Re: Progressive vs Platonic Education.

Post by Nick_A »

Belinda
Yes, it would be good to have ultimate knowledge more than which cannot be known even by an omniscient being. Ultimate knowledge like that is indistinguishable from goodness.
I supposed what you invited me to suppose and once again I concluded Platonic reality is not available to any of us.
Of course it is available. It isn't wanted now since people are more enchanted with the shadows on the wall. You can lead a horse to water but you can't make him drink.

Platonic education is easy to understand. The human organism is basically a tripartite soul: head, heart, and body. Each part needs to develop in harmony to create a balanced human being with the potential for inner unity created by acquiring conscious knowledge of the forms.

Gymnastics for the body, music for the appetites (heart), and ideas such as great myths for the head which invites a student to experience "awe and wonder" and opening to the vertical inner path which leads to the forms.

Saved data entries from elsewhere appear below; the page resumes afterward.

compound	space group	case	method	remark	calculated band gap [eV]	experiment
LaDyAl2O6	Pmn21, orthorhombic	-	SCAN	4f levels left out	5.32	-
ZnBe3Te4	P3m1, trigonal	-	r²SCAN+rVV10	-	1.93	-
LaSeF	P63/mmc	-	HSE06	-	2.62	band gap = 2.81 eV (powder, diffuse reflectance)
MgZnBe2Te4	C2221, orthorhombic	-	HSE06	-	2.69	-
BaSrLaAlO5	Pnma, orthorhombic	-	HSE06	-	4.94	-
MgSi16As20	C2/m, monoclinic	-	HSE06	-	0.66	-
Al15BiSb8As8	C2, monoclinic	start: r²SCAN	GW (G0W0@r²SCAN)	-	0.70	-
Be2GaSi2N5	P21, monoclinic	-	HSE06	-	6.25	-
BaSrCa5Bi2SiO6	Fmm2, orthorhombic	-	HSE06	-	1.51	-
ScClF2	Cmcm, orthorhombic	-	HSE06+D3	-	5.56	-
brannerite-type zinc metavanadate	-	-	r2SCAN	-	2.63	band gap = 2.09 eV (powder, diffuse reflectance)
Ca3Ga2Hf2SiO12	I41/acd, tetragonal	-	HSE06	-	5.77	-
Li2MgSiTe4	I-42m, tetragonal	-	r²SCAN+rVV10	-	1.83	-
BaPdSe	P213, cubic	-	HSE06	-	1.16	-
K24Bi7AuCl48	P-1, triclinic	-	HSEsol	-	2.20	-
AuC12F23	P1, triclinic	-	HSE06	-	3.85	-
AgIrS2	P21/m	start: r²SCAN	GW (G0W0@r²SCAN)	-	1.58	-
K2ZnZrSe3S	Cm, monoclinic	-	DD-r²SCANH with spin-orbit coupling	-	1.81	-
In3AlS6	I41/amd	-	r²SCAN+rVV10	-	1.56	-
CsSe4S5	P-1, triclinic	-	HSE06	-	1.98	-
LiMgZn12AlGeF32	P1, triclinic	-	r²SCAN+rVV10	-	3.78	-
Mn31ReN32	Pm-3m, cubic	-	r2SCAN	-	0.00	-
CuAl3P2Se2	P-4m2, tetragonal	-	HSE06	-	1.90	-
Zn3WO6	P-421m, tetragonal	-	r²SCAN+rVV10	-	2.31	-
Co4Sc3Cr2V3O16	P2	-	HSE06	-	2.78	-
Tl2GeO3	P63/m, hexagonal	-	HSE06	-	3.31	-
Li2(NH3)Te	P21/c, monoclinic	-	G0W0 with spin-orbit coupling	-	4.30	-
Pt2Si3	P-4m2, tetragonal	-	r2SCAN	-	0.00	-
Tl4TiO4	I-4, tetragonal	-	DD-r²SCANH with spin-orbit coupling	-	3.22	-
SrRh3O6	Pnma	-	r2SCAN	-	0.00	-
Ca6Zr7Tc(BO3)14	R-3	-	HSE06	-	3.64	-
Na2MgCl4	Pbam, orthorhombic	-	HSE06	-	6.48	-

Calculated properties

Cr5Rh (P4/mmm, tetragonal) by optB86b-vdW (remark: doubtful: it includes the strain energy of another functional's geometry) -> formation energy 0.15 eV/atom
TaGe (P6_3/mmc, hexagonal) by PBEsol -> formation energy -0.20 eV/atom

Simulation summary

formula & system & method & remark & result \\
\hline
amorphous In-Ga-Zn oxide (In:Ga:Zn = 1:1:4) & O atom (bonded to 1 In and 2 Ga; 3.02 Å from the defect) at an O vacancy holding one H (charge +1; as H on metal; the missing O was bonded to 1 Ga and 2 Zn; nearest metals Zn at 1.9 Å, Ga at 1.9 Å, Zn at 2.3 Å, Zn at 3.5 Å and In at 3.6 Å) & r²SCAN & not checked against measurements; a learned potential made the glass; without the cell's charged background, about 0.2 eV higher per unit of positive charge; with the core hole its sign may differ & initial-state O 1s binding-energy shift (relative to its element's mean in the defect-free film) 0.10 eV; initial-state O 1s binding-energy shift (relative to the same atom without the defect) 0.20 eV \\
amorphous phase of In-Ga-Zn-O with 2:1:1 cation stoichiometry & O atom (bonded to 3 In; 3.02 Å from the defect) at an O vacancy (charge 0; the missing O was bonded to 1 In, 1 Ga and 1 Zn; nearest metals Ga at 1.4 Å, In at 1.8 Å, Zn at 2.0 Å, In at 3.6 Å and In at 3.8 Å) & r²SCAN & such values missed their lab check; a learned potential made the glass & quadrupole coupling C_Q of ¹⁷O 4.98 MHz; field-gradient asymmetry η 0.08 \\
SiCl$_{2}$ adsorbed on hydroxylated α-quartz SiO$_{2}$(0001) with 9.7 geminal OH groups per nm² & 0.70 intact molecules per nm² & ωB97M-V//r2SCAN+rVV10 & the same calculation in r2SCAN+rVV10 missed its lab check & adsorption energy (negative if bound) -0.79 eV \\
gaseous RhI⁺ & quartet, cation of: rhodium monoiodide & ωB97X-D3(BJ) & a ground state's spin is unsure & Rh-I distance 2.506 Å \\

Platonic education is avoided in secular public schools since by definition contemplation of the forms invites pondering the God question. Without it, the state becomes God leading to the results of hypocrisy we see in the world.

If a person wanted to become a concert pianist it would be obvious that the talents of the head, heart, and hands, must work together in practice for the aim of becoming a concert pianist. But inwardly working together to experience truth is sacrificed for the goals of pleasure. If piano practice took this attitude a person would never become a concert pianist. Why would we think it is any different for a seeker of truth? If humanity as a whole is content with imagination it hasn't experienced the calling to truth. It hasn't experienced the "light" so like with the ship of fools there is only the call to receive self justification and opinions rather than truth.